What are some rules of thumb for when SIMD would be faster? (SSE2, AVX)

414 Views Asked by At

I have some code that operates on 3 symmetric sets of 3 asymmetric integer values at a time. There is a significant amount of conditional code and lots of constants.

This has become a perf bottleneck and I'm looking for some rules of thumb for when SIMD on 64-bit Intel/AMD CPUs would yield perf wins. The code is pretty long and I've never used SSE2 or AVX before, so it would be nice to have some idea of if perf wins are possible or likely before I invest the time.

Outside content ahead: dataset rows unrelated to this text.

Within ML-r²SCAN, orthorhombic intermetallic Ca₂Pd₃ in #71 is found to have a cohesive energy Ec of 4.00 eV atom⁻¹.
Within ML-r²SCAN, Y2Ge3N4 in P-421m is found to have a cohesive energy Ec of 5.13 eV atom⁻¹.
Mn5Al7 in Amm2 was studied in ML-r²SCAN, where its cohesive energy Ec equals 3.63 eV atom⁻¹.
AlIn2Pd4PtRhAu7 in Pmm2 was studied in ML-r2SCAN+rVV10, where its cohesive energy Ec equals 4.35 eV atom⁻¹.
Within ML-r²SCAN, hexagonal BaRuGe (barium ruthenium germanide) in #187 is found to have a cohesive energy Ec of 4.38 eV atom⁻¹.
Within ML-r2SCAN+rVV10, triclinic C₄H₆CdN₈S₂ in #2 is found to have a cohesive energy Ec of 4.32 eV atom⁻¹.
Within ML-r²SCAN, monoclinic La₂Pd₃Si₂ (lanthanum palladium silicide) in #12 is found to have a cohesive energy Ec of 5.09 eV atom⁻¹.
triclinic Ca₂MoN₃ (calcium molybdenum nitride) in #2 was studied in ML-r²SCAN, where its cohesive energy Ec equals 5.10 eV atom⁻¹.
tetragonal Ac₂Cu₂O₅ (actinium copper oxide) in #84 was studied in ML-r²SCAN, where its cohesive energy Ec equals 5.61 eV atom⁻¹.
Within ML-r²SCAN, Mn7Si7Ge2Te2 in C2/m is found to have a cohesive energy Ec of 3.93 eV atom⁻¹.
Within ML-r²SCAN, monoclinic ordered K₁.₅Li₀.₅UTe₃ in #12 is found to have a cohesive energy Ec of 3.64 eV atom⁻¹.
Within ML-r2SCAN+rVV10, monoclinic Bi₃O₄Cl in #13 is found to have a cohesive energy Ec of 3.88 eV atom⁻¹.
orthorhombic Pd₅Te₃ (palladium telluride) in #63 was studied in ML-r2SCAN+rVV10, where its cohesive energy Ec equals 4.04 eV atom⁻¹.
hexagonal Au₅Sb₄ (gold antimonide) in #193 was studied in ML-r²SCAN, where its cohesive energy Ec equals 3.00 eV atom⁻¹.
Within ML-r2SCAN+rVV10, orthorhombic IrB₃₁N₃₂ in #44 is found to have a cohesive energy Ec of 6.89 eV atom⁻¹.
Within ML-r2SCAN+rVV10, BiCuO in Pnma is found to have a cohesive energy Ec of 3.75 eV atom⁻¹.
SbTe17Ru2Rh21 in P4/mmm was studied in ML-r²SCAN, where its cohesive energy Ec equals 4.38 eV atom⁻¹.
tetragonal intermetallic Hf₆Ga₂₄Pd₅ in #123 was studied in ML-r²SCAN, where its cohesive energy Ec equals 4.03 eV atom⁻¹.
triclinic ZnPS₄ in #2 was studied in ML-r2SCAN+rVV10, where its cohesive energy Ec equals 3.32 eV atom⁻¹.
Within ML-r²SCAN, monoclinic Mn₂Nb₃Ge₄ (manganese niobium germanide) in #14 is found to have a cohesive energy Ec of 4.95 eV atom⁻¹.
Within ML-r2SCAN+rVV10, monoclinic C₁₂H₁₈Al₂Br₆Te₂ in #15 is found to have a cohesive energy Ec of 4.18 eV atom⁻¹.
trigonal BaMgCu₂Ge₂ (barium magnesium copper germanide) in #164 was studied in ML-r²SCAN, where its cohesive energy Ec equals 3.56 eV atom⁻¹.
Within ML-r²SCAN, cubic Nb₆InSb (niobium indium antimonide) in #200 is found to have a cohesive energy Ec of 5.64 eV atom⁻¹.
Within ML-r2SCAN+rVV10, orthorhombic C₆H₂₂Bi₂O₆Ta₂ in #65 is found to have a cohesive energy Ec of 4.16 eV atom⁻¹.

If you're willing to list the rules of thumb or point to an existing whitepaper on this, I'd appreciate it.

1

There are 1 best solutions below

1
On

The tag wiki has a couple guides to vectorization, including these slides from a talk which are comprehensible on their own which have some great examples of transforming your data structures to enable vectorization (and classic pitfalls like putting [x,y,z,w] geometry vectors into single SIMD vectors).


The classic use-case for SIMD is when there are a lot of independent operations, i.e. no serial dependencies inside the loop, like z[i] = d * x[i] + y[i]. Or if there are, then only with associative operations that let you reorder. (e.g. summing an array or a similar reduction).

Also important that you can do it without a lot of shuffling; ideally all your data lines up "vertically" in vectors after loading from contiguous memory.

Having many conditions that go different ways for adjacent elements is usually bad for SIMD. That requires a branchless implementation, so you have to do all the work of both sides of every branch, plus merging. Unless you can check that all 4 (or all 16 or whatever) elements in your vector go the same way


There are some things that can be vectorized, even though you might not have expected it, because they're exceptions to the usual rules of thumb. e.g. converting an IPv4 dotted-quad string into a 32-bit IPv4 address, or converting a string of decimal digits to an integer, i.e. implementing atoi(). These are vectorized with clever use of multiple different tricks, including a lookup-table of shuffle-masks for PSHUFB with a vector-compare bitmap as an index for the LUT.

So once you know some tricks, you always rule out a vectorized implementation quickly just based on a few rules of thumb. Even serial dependencies can sometimes be worked around, like for SIMD prefix sums.